Chen Zeno, Greg Ongie, Yaniv Blumenfeld, Nir Weinberger, Daniel Soudry
TL;DR
This paper analyzes the functions learned by shallow ReLU denoisers trained to interpolate noisy data with minimal representation cost. It derives a closed-form min-cost denoiser in the univariate case that contracts toward clean samples and generalizes better than eMMSE at low noise, and extends to multivariate data under subspace, ray, and simplex geometries, where the denoiser decomposes into alignments with data edges/faces. The results reveal an alignment phenomenon: min-cost solutions concentrate along rank-one, piecewise-linear components, a structure that holds under several natural data configurations and persists under small perturbations. Empirically, the predicted alignments are observed in synthetic data and real images, and offline/online training yield similar min-cost interpolants in the tested settings. Overall, the work provides a rigorous function-space understanding of how minimal-cost shallow NN denoisers behave, with implications for generalization and the design of denoising components in inverse problems and diffusion-based generation.
Abstract
Neural network (NN) denoisers are an essential building block in many common tasks, ranging from image reconstruction to image generation. However, the success of these models is not well understood from a theoretical perspective. In this paper, we aim to characterize the functions realized by shallow ReLU NN denoisers -- in the common theoretical setting of interpolation (i.e., zero training loss) with a minimal representation cost (i.e., minimal $\ell^2$ norm weights). First, for univariate data, we derive a closed form for the NN denoiser function, find it is contractive toward the clean data points, and prove it generalizes better than the empirical MMSE estimator at a low noise level.
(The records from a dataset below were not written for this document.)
DFT results

* (110)-oriented tetragonal CdGa2GeN4 surface (#121): r2SCAN γ_surf 1.8 J/m²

Q: What does r²SCAN+SOC give for hexagonal Mo3CrN4 [P-6m2] (+1.6% biaxial strain in the (0001) plane, other dimensions held)?
A: The calculated band gap is 0.00 eV.

Task: estimate the DFT (PBE) result for orthorhombic BaScInSi2 [Cmmm] (-1.2% biaxial strain in the (001) plane).
Answer: longest distance from Sc to its first shell of neighbours 2.885 Å and strain normal to the (001) plane 1.428 %

Q: What does DFT-LDA give for monoclinic InGa2AlO6 [Cm] (+3% uniaxial strain along [010]) (remark: doubtful: it includes the strain energy of another functional's geometry)?
A: The energy relative to the unstrained cell is 9.711 meV/atom.

Task: estimate the PW91 result for Zr2CTl MAX phase (on the lattice of Zr2CSn).
Answer: density of states within about 0.2 eV of the Fermi level 0.315 states/eV per atom

Q: What does DFT (PBE) give for orthorhombic PdNiAg2 [Pmmm] (+1.6% biaxial strain in the (010) plane)?
A: The lattice constant a is 2.845 Å, the lattice constant b is 3.840 Å, the lattice constant c is 5.682 Å, the density is 10.19 g/cm³, the mean distance to the nearest neighbour is 2.756 Å and the shortest distance from Ag to its first shell of neighbours is 2.732 Å.

Q: What does PET-OMat-S (machine-learned potential) give for Hf2ZrTi2N5 [I4/mmm] (-1.5% biaxial strain in the (001) plane)?
A: The volume is 10.8 Å³ per atom.

Task: estimate the PET-MAD-S 1.6 (machine-learned potential) result for rhombohedral In2Ga3As5 [R3m].
Answer: volume 25.1 Å³ per atom

Q: What does DFT (PBEsol) give for cubic Rb2LiMoF6 [Fm-3m] (on the lattice of Cs2LiMoF6)?
A: The largest spin moment on one atom is 2.510 μB.

Task: estimate the SevenNet-l3i5 (machine-learned potential) result for Cu3Zn2S5 [I4/mmm] (remark: without LO-TO splitting).
Answer: highest zone-center phonon frequency 225 cm⁻¹

Q: What does r2SCAN meta-GGA give for orthorhombic CaPbPBr [Pmm2] (remark: without LO-TO splitting)?
A: The highest zone-center phonon frequency is 301 cm⁻¹.

Q: What does MACE-MPA-0 (machine-learned potential) give for monoclinic Sn2Pb3SSe4 [Cm]?
A: The formation energy is -0.51 eV per atom.

Q: What does DFT (PBE) give for tetragonal CsRbGe2Cl6 [P4/mmm]?
A: The hole mass (harmonic mean over directions) is 0.065 m_e.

Calculated properties

S_Se point defect in 1L Janus MoSSe (2H), free-standing was studied in dielectric-dependent range-separated hybrid r2SCAN, where its preferred charge state when the Fermi level lies at the middle of the band gap equals 0.00 e and its only thermodynamically stable charge state equals 0.00 e. Within dielectric-dependent range-separated hybrid r2SCAN, Cl on S's site in free-standing monolayer MoS2 (2H) under 2% biaxial tension (remark: a charge is only barely stable) is found to have a preferred charge state when the Fermi level lies at the middle of the band gap of 1 e, an upper end of the range of stable charges of 1 e and a q_min (stable charge states) of -1 e. Ag_Pd substitutional impurity in unsupported 2D penta-PdSe2 was studied in r2SCAN+rVV10, where its preferred charge state when the Fermi level lies at the middle of the band gap equals 0.00 e. Within HSE06, an adatom of Cs on free-standing monolayer 2H-WS2 (remark: a further charge may be stable) is found to have a preferred charge state when the Fermi level lies at the middle of the band gap of 1 e, an upper end of the range of stable charges of 1 e and a q_min (stable charge states) of 0.00 e. O2 on P's site in free-standing monolayer phosphorene was studied in dielectric-dependent range-separated hybrid r2SCAN, where its preferred charge state when the Fermi level lies at the middle of the band gap equals 0.00 e, its upper end of the range of stable charges equals 1 e and its q_min (stable charge states) equals -1 e. Within HSE06, Sb on N's site in free-standing monolayer h-BN is found to have a preferred charge state when the Fermi level lies at the middle of the band gap of 0.00 e, an upper end of the range of stable charges of 0.00 e and a q_min (stable charge states) of -1 e. Te adatom on a freestanding 2H-WTe2 monolayer was studied in HSE06, where its preferred charge state when the Fermi level lies at the middle of the band gap equals 0.00 e and its only thermodynamically stable charge state equals 0.00 e. Within r2SCAN+rVV10, the Pt adatom on freestanding monolayer buckled arsenene is found to have a preferred charge state when the Fermi level lies at the middle of the band gap of 0.00 e. N on Te's site beside a vacancy of Te across the layer in free-standing monolayer 2H-MoTe2 was studied in dielectric-dependent range-separated hybrid r2SCAN, where its preferred charge state when the Fermi level lies at the middle of the band gap equals 0.00 e, its upper end of the range of stable charges equals 1 e and its q_min (stable charge states) equals -1 e. Within HSE06, substitutional defect Br_Se in an unsupported 2H-WSe2 sheet one monolayer thick is found to have a preferred charge state when the Fermi level lies at the middle of the band gap of 1 e, an upper end of the range of stable charges of 1 e and a q_min (stable charge states) of 0.00 e. Sn on Se's site in free-standing monolayer 1T-PtSe2 was studied in rev-vdW-DF2, where its preferred charge state when the Fermi level lies at the middle of the band gap equals 0.00 e. a vacancy of Se beside a vacancy of Se across the layer in free-standing monolayer 2H-MoSe2 was studied in HSE06, where its preferred charge state when the Fermi level lies at the middle of the band gap equals 0.00 e, its upper end of the range of stable charges equals 0.00 e and its q_min (stable charge states) equals -1 e.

{"compound": "lutetium scandium oxide LuScO3", "space_group": "R3m", "system": "+3% strain along [0001], no Poisson relaxation", "method": "GGA-PBEsol", "mean NN distance [angstrom]": 2.094, "shortest center-to-vertex distance in the O coordination polyhedron [angstrom]": 2.012, "d_max from O to its first coordination shell [angstrom]": 2.307}
{"compound": "Ta3AlC2 MAX phase", "system": "biaxially strained by +2% in the (0001) plane", "method": "GGA-PBE", "average volume per atom [Å³ per atom]": 14, "observed": "unstrained Ta3AlC2 (P63/mmc): volume 13.18 Å³/atom (293 K, diffraction)"}
{"compound": "ordered LaI1.5Br1.5", "space_group": "P-6", "system": "biaxially strained by -3% in the (11-20) plane", "method": "GGA-PBEsol", "average volume per atom [Å³ per atom]": 33}
{"compound": "ordered Ta0.5Nb0.5N", "space_group": "Pm", "method": "PET-OMAD-S (machine-learned potential)", "G_Hill [GPa]": 194.9, "E_VRH [GPa]": 482.2, "ν (Hill average)": 0.237, "vL (polycrystal) [km s⁻¹]": 6.935, "polycrystalline transverse sound velocity [km s⁻¹]": 4.070, "θD from the mean sound velocity [K]": 610.5}
{"compound": "Ga3AsP2O12", "space_group": "C2", "system": "+0.8% biaxial strain in the (001) plane", "method": "r²SCAN", "remark": "doubtful", "directionally averaged hole effective mass (harmonic mean) [m0]": 3.688}
{"compound": "Hf2ZrSiS8", "space_group": "Cm", "method": "MACE-MPA-0 (machine-learned potential)", "remark": "without LO-TO splitting", "highest-frequency Γ mode without LO–TO splitting [cm⁻¹]": 433}
{"compound": "In2Ga2AsSb3", "space_group": "Cm", "method": "PET-OMat-S+D3(BJ) (machine-learned potential)", "remark": "without LO-TO splitting", "highest-frequency Γ mode without LO–TO splitting [cm⁻¹]": 229}
{"compound": "CdZnAsI", "space_group": "R3m", "system": "biaxially strained by -3% in the (0001) plane", "method": "PET-OMAD-S (machine-learned potential)", "remark": "without LO-TO splitting", "highest-frequency Γ mode without LO–TO splitting [cm⁻¹]": 264}
{"compound": "LiHgPO4", "space_group": "Pnma", "method": "r²SCAN", "calculated minimum vertical band gap [eV]": 2.090}
{"compound": "IrCu2Al3", "space_group": "Fmm2", "method": "GGA-PBEsol", "D(E) averaged from about 0.2 eV below to about 0.2 eV above EF [states/eV per atom]": 0.329}
{"compound": "WMoS4", "space_group": "P-6m2", "method": "HSE06@PBE", "calculated minimum vertical band gap [eV]": 2.079, "observed": "WMoS4 (alloy, P63/mmc): smallest direct gap 1.92 eV (80 K, reflectance)"}
{"compound": "BaSrMgReO6", "space_group": "F-43m", "method": "GGA-PBEsol", "total magnetic moment per atom [μ_B/atom]": 0.1}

Calculated properties

A neutral interstitial H atom (Hᵢ) in ordered Sn₀.₁₂₅Ge₀.₈₇₅ in Pmm2 (32-atom cell, Sn-rich) was studied in LDA (remark: doubtful: it includes the strain energy of another functional's geometry), where its energy of formation equals 0.6 eV. The (112̄0) face of ordered Mg₀.₂Zn₀.₈S in R3m (7.8 Å film) was studied in GGA-PBE, where its average distance from each atom to its closest neighbor equals 2.307 Å, its film thickness (nucleus to nucleus) equals 6.364 Å and its minimum atomic pair distance r_min equals 2.267 Å. The (010) face of InAl₂PAs₂ in Cm (6.1 Å film) was studied in GGA-PBEsol, where its VBM depth below vacuum equals 5.3 eV. Within optB88-vdW, Cl replacing Se (ClSe) (next to 3 Mo) in TaMoSe₄ in P6̄m2 (1 in 16) (remark: doubtful: it includes the strain energy of another functional's geometry) is found to have an energy of substitution of 0.1 eV.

Next, for multivariate data, we find the NN denoiser functions in a closed form under various geometric assumptions on the training data: data contained in a low-dimensional subspace, data contained in a union of one-sided rays, or several types of simplexes. These functions decompose into a sum of simple rank-one piecewise linear interpolations aligned with edges and/or faces connecting training samples. We empirically verify this alignment phenomenon on synthetic data and real images.